Now, go to the Lambda section on the AWS console, and click on “Create a Lambda function”. Many function blueprints will be proposed to you then. Just go with “Blank Function”, since you already have everything that’s needed.
On the “Configure triggers” section, choose S3, and select the Bucket you created previously. On “Event type”, choose “Object Created”, since you want your function to be executed when a new log object is created. You can enable the trigger right away, or afterwards, it’s up to you.
Trigger happy
Then name your function, select the runtime, and include your code with it:
Be sure to specify the role you created earlier in the “Lambda function handler and role” section. If you don’t, the function won’t execute properly.

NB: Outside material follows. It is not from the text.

[DFT-r2SCAN] HoS (space group Fm-3m): ρ_calc = 8.00 g/cm³, signed distance to the hull of all other phases (positive above) = -34 meV atom⁻¹, N(E_F) = 0.42 per eV per atom
[DFT-r2SCAN] InBr (space group Cmcm, orthorhombic): ρ_calc = 4.97 g/cm³, signed distance to the hull of all other phases (positive above) = -25 meV atom⁻¹, cohesion energy = 2.63 eV/atom [expt.: density 4.96 g/cm³ (orthorhombic, 298 K)]
[DFT-r2SCAN] TcOF2 (space group Cc): ρ_calc = 4.89 g/cm³, signed distance to the hull of all other phases (positive above) = -21 meV atom⁻¹, cohesion energy = 4.85 eV/atom
[DFT-r2SCAN] CrVH4 (space group I4_1/amd, tetragonal): ρ_calc = 4.61 g/cm³, signed distance to the hull of all other phases (positive above) = -23 meV atom⁻¹, cohesion energy = 3.08 eV/atom, N(E_F) = 0.23 per eV per atom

You can change the assigned resources and the maximal execution time in the advanced settings section. I usually set this up to 128 MB and 20 second timeout, but it might depend on the specific characteristics of your team.

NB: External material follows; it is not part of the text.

DFT results

Calculations on a 4-layer-thick MoS2 sheet with the atomic-plane sequence AbA BaB AcA CaC (site letters run upward through the stack, cations lowercase and anions uppercase) with rev-vdW-DF2 (remark: not checked against measurements) yield a lattice constant (fixed at the lone layer's) of 3.163 Å, an interlayer binding energy (per interface) of 22.73 meV/Å², an electrostatic potential step (vacuum above minus below) of -63.1 mV and an out-of-plane 2D polarization (positive upward) of -0.559 pC/m.

With optB86b-vdW, we obtain for a 5-layer stack of WS2 in AbA BcB CbC BcB AbA stacking (sites lettered from the bottom, anions in capitals) (remark: not checked against measurements) a lattice constant (fixed at the lone layer's) of 3.168 Å, an interlayer binding energy (per interface) of 25.26 meV/Å², an electrostatic potential step (vacuum above minus below) of 0.0 mV and an out-of-plane 2D polarization (positive upward) of 0.000 pC/m.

After that, create the function on the review page. That’s it, you’re all set!
If you create an instance without proper tagging, you will receive a notification like this one:
Whoops, sorry!
You can see all the Lambda limits here. For this use case, none of them are actually blocking. There’s a 100 concurrent Lambda function execution limit which might be a problem if you have a single account and people working on many different regions (shrug). This is actually a soft limit, which is meant to avoid excessive charges without your approval. You can request a limit increase if you feel like the default limit is getting in your way.

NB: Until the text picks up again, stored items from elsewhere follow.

The band of the bend of OH bonded to Hf (one mode per cell) at the reacting site before the step (O)2HfCl2* + H2O → (O)2HfCl(OH)* + HCl (earlier: HfCl4 binds at O-H and loses Cl as HCl, then the grafted group loses Cl as HCl to another O-H) on OH-covered monoclinic HfO$_2$($\bar{1}$11) (2.3 terminal OH nm⁻², 2.3 bridging OH nm⁻²) (A$_{cell}$ = 1.3 nm²) was studied in rev-vdW-DF2 (remark: such values missed their lab check in r2SCAN+rVV10), where its harmonic wavenumber equals 664 cm-1.

the reaction Mo(NH)Cl2* + H* → Mo(NH)Cl* + HCl* on Mo/N-terminated β-Mo2N(001) was studied in RPBE//rev-vdW-DF2 (remark: this method puts whole depositions too far uphill), where its reaction energy (each species adsorbed separately) equals 1.45 eV.

Within ωB97M-V/SMD//B3LYP-D4, the oxidation of the Ge–Si bond in the SiGe cluster model GeF$_3$-SiH$_3$ by H$_2$O$_2$ in aqueous solution (3 additional explicit water molecules, 1 M etchant, stepwise oxidation) (remark: this method missed its lab check; another path, with a much lower barrier, may be taken instead; ωB97M-V's barriers for Ge and SiGe are far above those from measured etch rates) is found to have a gas-phase electronic part of the Gibbs energy barrier at 25 °C of 118.1 kJ/mol, a continuum solvation part of the Gibbs energy barrier at 25 °C of -40.2 kJ/mol, a zero-point part of the Gibbs energy barrier at 25 °C of -8.3 kJ/mol, a thermal enthalpy part of the Gibbs energy barrier at 25 °C of 1.2 kJ/mol and an entropic (-TΔS) part of the Gibbs energy barrier at 25 °C of -3.8 kJ/mol.

Within r2SCAN+rVV10, Si(110) with one H on every top Si atom after H→F exchange of 9.6 per nm² (A = 1.25 nm² per surface cell) (remark: this method missed its lab check on level shifts) is found to have a shift of the vacuum level from the unmodified surface (against the potential deep in the slab) of 1.73 eV.

the perovskite polymorph of SrHfO$_3$ ((001) film, biaxial ε$_∥$ = 0%, SG Pnma) was studied in PBEsol (remark: not checked against measurements), where its strain energy relative to the stress-free cell equals 0.0 meV per formula unit and its mean in-plane stress (positive if tensile) equals 0.1 GPa.

Pca21-phase Hf$_{0.5}$Zr$_{0.5}$O$_2$ with aluminum on 6.25% of its cation sites, 1.56% of its O sites vacant to compensate and a further 3.12% vacant without compensation (zero stress, single Hf$_{15}$Zr$_{15}$Al$_2$O$_{61}$ SQS cell, homogeneous polarization switching with polar and spacer layers interchanged) was studied in r2SCAN+rVV10 (remark: not checked against measurements; an electronic state is unsure), where its energy of the reversed state relative to the start, with the dopants left in place equals 51.7 meV per formula unit and its spontaneous polarization (half the charge switched along c) equals 45.3 μC/cm².

Within transition-state theory on r2SCAN+rVV10, bis(ethylbenzene)molybdenum adsorbed on a full inhibitor layer of pyridine (bound by pyridine → C5H4N* + ½ H2; 4.7 per nm²), less one molecule per cell, on clean W(110) (at a gas pressure of 10 Pa, in a 1.48 nm² simulation cell) (remark: not checked against measurements; a structure isn't fully relaxed; with estimated vibrations) is found to have a log10 of the equilibrium fractional coverage by the intact molecule, ignoring reactions (250 °C) of -2.1.

Within RPBE ΔSCF on r2SCAN+rVV10 geometries, a C atom (bonded to H, C and 2 Co) of intact adsorbed dicobalt hexacarbonyl tert-butylacetylene on clean Rh(111) (1.01 nm⁻² coverage) (remark: its lab check passed, but had no case like this; at best metastable, as a reacted form is lower) is found to have a core-level C 1s binding energy (from the Fermi level, calibrated to one measured line) of 283.57 eV.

Mocking the necessary resources in order to test this was slightly cumbersome too. I had to create valid logs, make sure that they had the necessary events in them, and then use the “Test” option in the Lambda dashboard on the AWS console, while specifying the mocked log in the test JSON object. I’d like to have a way to make this simpler somehow.
I could have used a serverless framework to address this issue during development: something like Serverless, or chalice. I’ll definitely try one the next time I do some serverless development. These really come in handy, as you can test your code locally, generating input events without setting up the whole infrastructure. They also help you manage and update multiple environments, and create the resources needed for your function, with Cloudformation. You can also automate the creation of these Lambda management functions using a separate infrastructure as code tool, like Terraform.
Anyways, I hope you enjoyed that as much as I did!